1) Doing things differently: Even though they are under umbrella of Big data frameworks, they don't exactly work for the same purpose. Hadoop on the large scale brings the distributed data infrastructure capabilities by placing massive data over multiple nodes belonging to a cluster using commodity hardware. On the other side, Apache Spark does not provide data storage capabilities, it just focuses on improving the data processing part.
Key take away- Hadoop brings in HDFS + Processing, Spark brings Processing to HDFS(May or May not).
2) Use any one or both, up to you: Hadoop, with HDFS ( Hadoop Distributed File System) brings in the Map Reduce model for data crunching whereas Apache Spark does not comes with it's exclusive file system. So, when using Hadoop you do not need Apache Spark's processing capabilities. On contrary, since Spark does not have a file system of its own, it can operate on HDFS (Hadoop Distributed File System) as it's data source.
3) Apache Spark, the Horse and Apache Hadoop, the Elephant : As you can rightly guess, Spark can run programs up to 100x faster than Hadoop Map Reduce in memory, or 10x faster on disk. A normal Hadoop Map Reduce Job looks like, Read the data from family of nodes, do some operation and finally write the results to a cluster. Again, start from Point 0, read the updated data, do some operation and write the results(Batch Processing). In Apache Spark, a normal Job looks like Read the whole data into memory(in-memory features), process and write the full result. This drastically improves the graph of Apache Spark in terms of Speed because of in-memory computation.
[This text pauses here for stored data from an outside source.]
First-principles data

At the r2SCAN with HSE06 band edges level, La5Si3 on Si(001) (remark: this method failed its lab check) shows an electron barrier of 0.24 eV and a hole barrier of 0.88 eV.
According to r2SCAN with hybrid band edges, amorphous Ta0.8B0.2O2.3 on Si3Ge (remark: a learned potential made the glass; this method failed its lab check) has an electron barrier of 0.693 eV and a hole barrier of 4.24 eV.
At the hybrid DFT (HSE06) level, zirconium substitution for molybdenum at the MoSi<sub>2</sub>(001)/Si(110) interface (sheet concentration of 1.59×10¹⁴ atoms/cm²) (remark: an idealized interface; the same calculation in r2SCAN failed its lab check) shows an electron barrier of 0.67 eV and a hole barrier of 0.48 eV.
According to r2SCAN with HSE06 band edges, the Si (111)–C<sub>49</sub>-TiSi<sub>2</sub> interface, with Pt segregation (remark: this method failed its lab check) has an electron barrier of 0.67 eV and a hole barrier of 0.45 eV.
According to r2SCAN+rVV10 with HSE06 band edges, a CsCl-type HoHg (100)/rhombohedral BaTiF<sub>6</sub> (10-10) Schottky contact (remark: this method failed a lab check: a barrier's change between two metals on one substrate; 4f levels left out) has an electron barrier of 0.45 eV and a hole barrier of 6.19 eV.
At the r2SCAN+rVV10 with HSE06 band edges level, a cubic MgAg (110)/tetragonal BaTiO<sub>3</sub> (110) Schottky contact (remark: this method failed a lab check: a barrier's change between two metals on one substrate) shows an electron barrier of 0.04 eV and a hole barrier of 3.25 eV.
At the r2SCAN with HSE06 band edges level, the Si (100)–CoSi<sub>2</sub> interface, with As segregation (remark: this method failed its lab check) shows an electron barrier of 0.42 eV and a hole barrier of 0.70 eV.
At the r2SCAN with HSE06 band edges level, the Ga<sub>2</sub>AsSb (001)–Ru<sub>2</sub>B<sub>3</sub> interface (remark: this method failed its lab check) shows an electron barrier of 0.01 eV and a hole barrier of 0.40 eV.
According to r2SCAN+rVV10 with HSE06 band edges, Cmcm CrB(010) on P41212 TeO2(101) (remark: this method failed a lab check: a barrier's change between two metals on one substrate) has an electron barrier of 1.64 eV and a hole barrier of 2.49 eV.
According to r2SCAN+rVV10 with HSE06 band edges, monolayer GeS on Ga(010) (remark: the sheet didn't stay whole; this method failed a lab check: a barrier's change between two contacts, against spectra) has an electron barrier of 0.961 eV and a hole barrier of 1.438 eV.
According to r2SCAN with HSE06 band edges, the AlGaN<sub>2</sub> (000-1)–TiNi<sub>2</sub>Ga interface (remark: this method failed its lab check) has an electron barrier of 1.39 eV and a hole barrier of 2.79 eV.
According to r2SCAN+rVV10 with HSE06 band edges, a tetragonal Nb<sub>5</sub>Ge<sub>3</sub> (211)/fluorite CaF<sub>2</sub> (111) Schottky contact (remark: this method failed a lab check: a barrier's change between two metals on one substrate) has an electron barrier of 3.07 eV and a hole barrier of 6.42 eV.
At the r2SCAN with HSE06 band edges level, the InGaP<sub>2</sub> (110)–IrSi interface (remark: this method failed a lab check: a barrier's change between two contacts on one III–V crystal; this method failed a lab check: a barrier's change between two nitrides or other such compounds on Si or Ge) shows an electron barrier of 0.84 eV and a hole barrier of 0.89 eV.
At the r2SCAN with HSE06 band edges level, the AlGaAs<sub>2</sub> (110)–ScSi interface (remark: this method failed a lab check: a barrier's change between two contacts on one III–V crystal; this method failed a lab check: a barrier's change between two nitrides or other such compounds on Si or Ge) shows an electron barrier of 0.59 eV and a hole barrier of 1.15 eV.
According to r2SCAN with HSE06 band edges, the InAs (100)–IrGa interface (remark: this method failed its lab check) has an electron barrier of -0.51 eV and a hole barrier of 0.76 eV.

4) Do you really need 100x Faster Apache Spark? : Ask yourself on the basis of your use case. If your requirements are suitable for Batch processing then choose Hadoop else if your requirement demands analyzing the streaming data then Apache Spark is your call. Typical use case for spark should be like real time advertisement tracking, Cyber security, online recommendations, etc.
5) Fault recovery: Which one of them has quick fix?
In Apache Hadoop, the data is written to disk after every operation, it is considered to be highly resilient. Also, the recovery extended by the replication factors in HDFS. Similarly, even though Spark being in-memory, it provides similar fault recovery by virtue of Resilient Distributed Data sets across its network.